Prosecutors in Rwanda on Thursday sought a life sentence for “Hotel Rwanda” hero and government critic Paul Rusesabagina, who is charged with terrorism in a trial denounced as political by his supporters.
“We have showed that every act by Rusesabagina was criminal in nature with the intent to commit terrorism,” said prosecutor Jean Pierre Habarurema, during a seven-hour hearing.
“We therefore request that he is given the maximum sentence provided for by the law, which is life imprisonment.”
The former manager of Kigali’s Hotel des Mille Collines was made famous by the 2004 Hollywood film that told how he saved more than 1,000 people who sheltered in his hotel during the genocide, a decade earlier, in which an estimated 800,000 died, most of them ethnic Tutsis.

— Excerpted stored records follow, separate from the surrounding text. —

Relaxed point defects in WMo3V4O22 (P1)

Each is one defect in a periodic cell, named by the atoms that it adds and removes. Nearby atoms may have rearranged, and its site needn't be the most stable one. Unless it was free, the lattice is the bulk crystal's, which may come from another functional.

One interstitial Cu atom (CuMo6O44V8W2, net moment 1 μB), relaxed in r2SCAN with the lattice free:
61
Lattice="0.4397 5.4098 6.6253 -0.4766 5.3649 -6.5856 -13.0573 -5.3924 -13.3583" pbc="T T T"
O -11.486 2.556 -15.729
O -11.751 -0.118 -15.507
W -12.153 1.576 -14.363
O -8.379 2.412 -13.687
O -13 -2.484 -13.51
O -10.702 1.318 -13.406
O -12.927 2.875 -13.438
V -9.024 1.539 -12.266
O -7.434 1.355 -11.47
O -9.667 2.765 -11.419
O -12.13 -1.327 -11.181
O -9.854 0.124 -11.205
O -12.096 4.029 -11.152
O -9.881 5.554 -11.199
Mo -10.688 -1.102 -10.234
Mo -10.648 4.326 -10.204
O -8.729 -1.395 -9.318
O -8.843 4.087 -9.237
O -11.093 2.574 -9.139
O -11.273 -0.122 -8.906
O -6.042 4.115 -8.444
V -7.704 -1.401 -7.898
W -12.003 1.628 -7.943
V -7.763 3.981 -7.944
V -4.511 4.231 -7.593
O -7.962 2.423 -7.203
O -8.133 -0.181 -6.874
O -10.357 1.327 -6.865
O -8.054 5.145 -6.841
O -4.961 2.514 -6.507
O -2.748 4.016 -6.478
O -5.182 -0.212 -6.212
O -5.096 5.122 -6.172
V -8.932 1.508 -5.987
V -5.338 1.292 -5.457
Mo -1.323 4.284 -5.533
V -5.291 6.672 -5.35
O -6.966 1.417 -4.904
O -9.31 2.774 -4.945
O -1.767 2.527 -4.423
O -1.933 5.235 -4.188
O -4.199 1.317 -4.082
O -4.216 6.724 -4.057
Cu -7.558 2.737 -3.793
Mo -2.584 1.597 -3.196
Mo -2.402 7.013 -3.057
O -0.936 1.336 -2.139
O -3.202 2.845 -2.145
O -0.919 6.774 -2.125
O -3.168 8.268 -2.111
O -3.319 5.495 -1.879
O -3.322 0.082 -1.849
O -5.643 4.097 -1.798
V -3.945 4.261 -0.996
O -0.049 0.193 0.121
O -2.358 4.093 0.145
O -0.105 5.583 0.141
O -4.511 2.511 0.175
Mo -0.91 4.31 1.081
O -1.292 2.569 2.157
O -1.51 5.249 2.447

Rusesabagina, a Hutu, subsequently became a prominent and outspoken critic of President Paul Kagame and has lived in exile in the US and Belgium since 1996.
Kagame’s government accuses him of supporting the National Liberation Front (FLN) rebel group which is blamed for a series of gun, grenade and arson attacks in 2018 and 2019 that killed nine people.
Rusesabagina has denied any involvement in those attacks, but was a founder of the Rwandan Movement for Democratic Change (MRCD), an opposition group of which the FLN is seen as the armed wing. He faces nine charges, including terrorism.
“As a leader, sponsor and supporter of MRCD/FLN, he encouraged and empowered the fighters to commit those terrorist acts against Rwanda,” said Habarurema.
“Even if he did not actively take part in these attacks, he is considered as one who played a role by simply being a sponsor to these fighters.”